Introduction: This paper introduces a dry-type transformer intelligent controller composed of ATmega16 single-chip microcomputer. The controller can detect 4-way temperature at the same time, with an error of less than ±0.5℃ and stable operation on site; users can control the start and stop of the transformer cooling fan and set the alarm and tripping thresholds through the human-machine interface.
　　

1 Working Principle

The temperature controller consists of three parts: temperature monitoring, signal processing, and output control. The system block diagram is shown in Figure 1. It obtains the winding temperature value through three platinum resistance sensors embedded in the three-phase winding of the transformer, and directly sends it to the A/D conversion input of the controller after being processed by the signal conditioning circuit.

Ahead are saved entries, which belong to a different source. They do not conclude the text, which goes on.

# Approximate values from a learned model for possibly hypothetical materials

Q: What does ML-r2SCAN with HSE06 band edges give for the point defect La_i in lanthanum scandium oxide La3ScO6 (space group R-3, no. 148) (growth conditions giving the lowest defect formation energy) (remark: further charges may be stable)?
A: The formation energy ΔE_f with the Fermi level at the center of the bandgap is -0.36 eV.

Task: estimate the ML-r2SCAN+rVV10 with HSE06 band edges result for the point defect Cr_Al in indium gallium aluminum antimonide InGaAlSb3 (space group Imm2, no. 44) (growth conditions giving the lowest defect formation energy) (remark: further charges may be stable).
Answer: formation energy ΔE_f with the Fermi level at the center of the bandgap 1.32 eV

Q: What does ML-r2SCAN+rVV10 with HSE06 band edges give for the point defect Te_Sb in Y4B9Sb3Te24 (space group P21/c, no. 14) (growth conditions giving the lowest defect formation energy) (remark: further charges may be stable)?
A: The formation energy ΔE_f with the Fermi level at the center of the bandgap is 0.85 eV.

Task: estimate the ML-r2SCAN+rVV10 with HSE06 band edges result for the point defect Se_i in Mg2SSe (space group P3m1, no. 156) (growth conditions giving the lowest defect formation energy) (remark: further charges may be stable).
Answer: formation energy ΔE_f with the Fermi level at the center of the bandgap 1.68 eV

Q: What does ML-r2SCAN with HSE06 band edges give for the point defect V_Sr in SrLa6O4(PO4)4 (space group P-1, no. 2) (growth conditions giving the lowest defect formation energy) (remark: further charges may be stable)?
A: The formation energy ΔE_f with the Fermi level at the center of the bandgap is -0.41 eV.

Q: What does ML-r2SCAN with HSE06 band edges give for Al vacancy in MgAl2Te4 (space group Pnma) (in the growth that favours it most) (remark: further charges may be stable)?
A: The formation energy ΔE_f with the Fermi level at the center of the bandgap is 1.24 eV.

Q: What does ML-r2SCAN with HSE06 band edges give for the point defect Pd_i in Sr3Cd3Si4O14 (space group P1, no. 1) (growth conditions giving the lowest defect formation energy) (remark: further charges may be stable)?
A: The formation energy ΔE_f with the Fermi level at the center of the bandgap is 2.25 eV.

Q: What does ML-r2SCAN with HSE06 band edges give for the point defect Ni_Ag in Ag3BSe3 (space group P21/c, no. 14) (growth conditions giving the lowest defect formation energy) (remark: further charges may be stable)?
A: The formation energy ΔE_f with the Fermi level at the center of the bandgap is 0.90 eV.

Task: estimate the ML-r2SCAN+rVV10 with HSE06 band edges result for the point defect Mg_Sn in tin(IV) selenide (space group P-3m1, no. 164) (growth conditions giving the lowest defect formation energy) (remark: further charges may be stable).
Answer: formation energy ΔE_f with the Fermi level at the center of the bandgap 1.11 eV

Task: estimate the ML-r2SCAN with HSE06 band edges result for the point defect Sb_Li in potassium lithium gallium antimonide K2LiGaSb2 (space group Ibam, no. 72) (growth conditions giving the lowest defect formation energy) (remark: further charges may be stable).
Answer: formation energy ΔE_f with the Fermi level at the center of the bandgap 1.65 eV

Q: What does ML-r2SCAN with HSE06 band edges give for the point defect V_Se in dysprosium rhodium selenide DyRhSe (space group P213, no. 198) (growth conditions giving the lowest defect formation energy) (remark: further charges may be stable)?
A: The formation energy ΔE_f with the Fermi level at the center of the bandgap is 2.62 eV.

Task: estimate the ML-r2SCAN with HSE06 band edges result for the point defect Cl_O in gallium vanadate (space group Cmcm, no. 63) (growth conditions giving the lowest defect formation energy) (remark: further charges may be stable).
Answer: formation energy ΔE_f with the Fermi level at the center of the bandgap 1.47 eV

Q: What does an ML model of the study of a defect (r2SCAN, against HSE06's band edges) give for the point defect Na_i in calcium lanthanum oxide CaLa2O4 (space group Fd-3m, no. 227) (remark: further charges may be stable)?
A: The defect formation energy at mid-gap under the most favorable growth conditions is -0.83 eV.

Task: estimate the ML-r2SCAN with HSE06 band edges result for the point defect Ge_Te in BiGaTeO6 (space group P312, no. 149) (growth conditions giving the lowest defect formation energy) (remark: further charges may be stable).
Answer: formation energy ΔE_f with the Fermi level at the center of the bandgap 1.08 eV

Task: estimate the ML-r2SCAN+rVV10 with HSE06 band edges result for the point defect V_P in Ga3PSe3 (space group Pmn21, no. 31) (growth conditions giving the lowest defect formation energy) (remark: further charges may be stable).
Answer: formation energy ΔE_f with the Fermi level at the center of the bandgap 2.33 eV

Task: estimate the ML-r2SCAN with HSE06 band edges result for the point defect C_O in aluminum cobalt oxide Al7CoO12 (space group P321, no. 150) (growth conditions giving the lowest defect formation energy) (remark: further charges may be stable).
Answer: formation energy ΔE_f with the Fermi level at the center of the bandgap 6.68 eV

The microcontroller performs calculations and processing according to the signal data and various control parameters set, and according to the embedded software control rules, it automatically displays the temperature value of the transformer winding, outputs the corresponding control signal, controls the start and stop of the fan, and outputs normal, alarm and trip signals according to the current status, etc. At the same time, various data are transmitted to the host computer through RS-485 for centralized monitoring.

The temperature controller uses ATmegal6 microcontroller as the control core, which is a low-power CMOS 8-bit microcontroller based on AVRRISC. It can execute one instruction in one clock cycle and achieve 1MIPS/MHz performance, so it has real-time performance. It has 16KB FLASH and 512B E2PROM on the chip, which can temporarily store faults and over-temperature upper limit temperature values.

1.1 Analog conversion circuit

The analog conversion control circuit is used to convert the temperature analog quantity into an electrical signal that can be recognized by the single chip. The conversion principle is shown in Figure 2. When the temperature changes, the resistance value of PT100 will change linearly with the temperature change. Its voltage division value is compared with a certain fixed circuit voltage division value, and the result is sent to the operational amplifier and converted into an analog quantity within the A/D conversion range.

The A/D conversion accuracy in ATmega16 is 10 bits. Since the reference voltage is 5V, the analog signal must be converted into a voltage of 0 to 5V. Therefore, when designing this circuit, the parameters of each component are designed according to this requirement. At the same time, its linearization must also be considered. In order to make the calculation in the software design linear, when designing the hardware, the temperature must be linearly changed with the digital quantity converted to the microcontroller. From the circuit, we can see that:

It can be seen from the formula that the A/D conversion voltage is not proportional to Rw and does not meet the linear requirements. If R3 ≥ RW is satisfied, the conversion voltage is approximately proportional to Rw and also approximately proportional to the temperature. In this way, the temperature of any point can be calculated by linear calculation. However, using linearization to calculate this approximately linear graph will also bring about slight errors, which can be solved in software design.

1.2 Output Circuit

The output circuit is the embodiment of the calculation and control result of the analog-to-digital conversion by the single-chip microcomputer, as shown in Figure 3. The control quantity output by the single-chip microcomputer is input to the JK port. If this signal is low level, the optocoupler device is turned on, making the CMOS transistor turned on, so that the relay is energized, the normally open contact is closed, and the 220V voltage is output; otherwise, the 0V voltage is output.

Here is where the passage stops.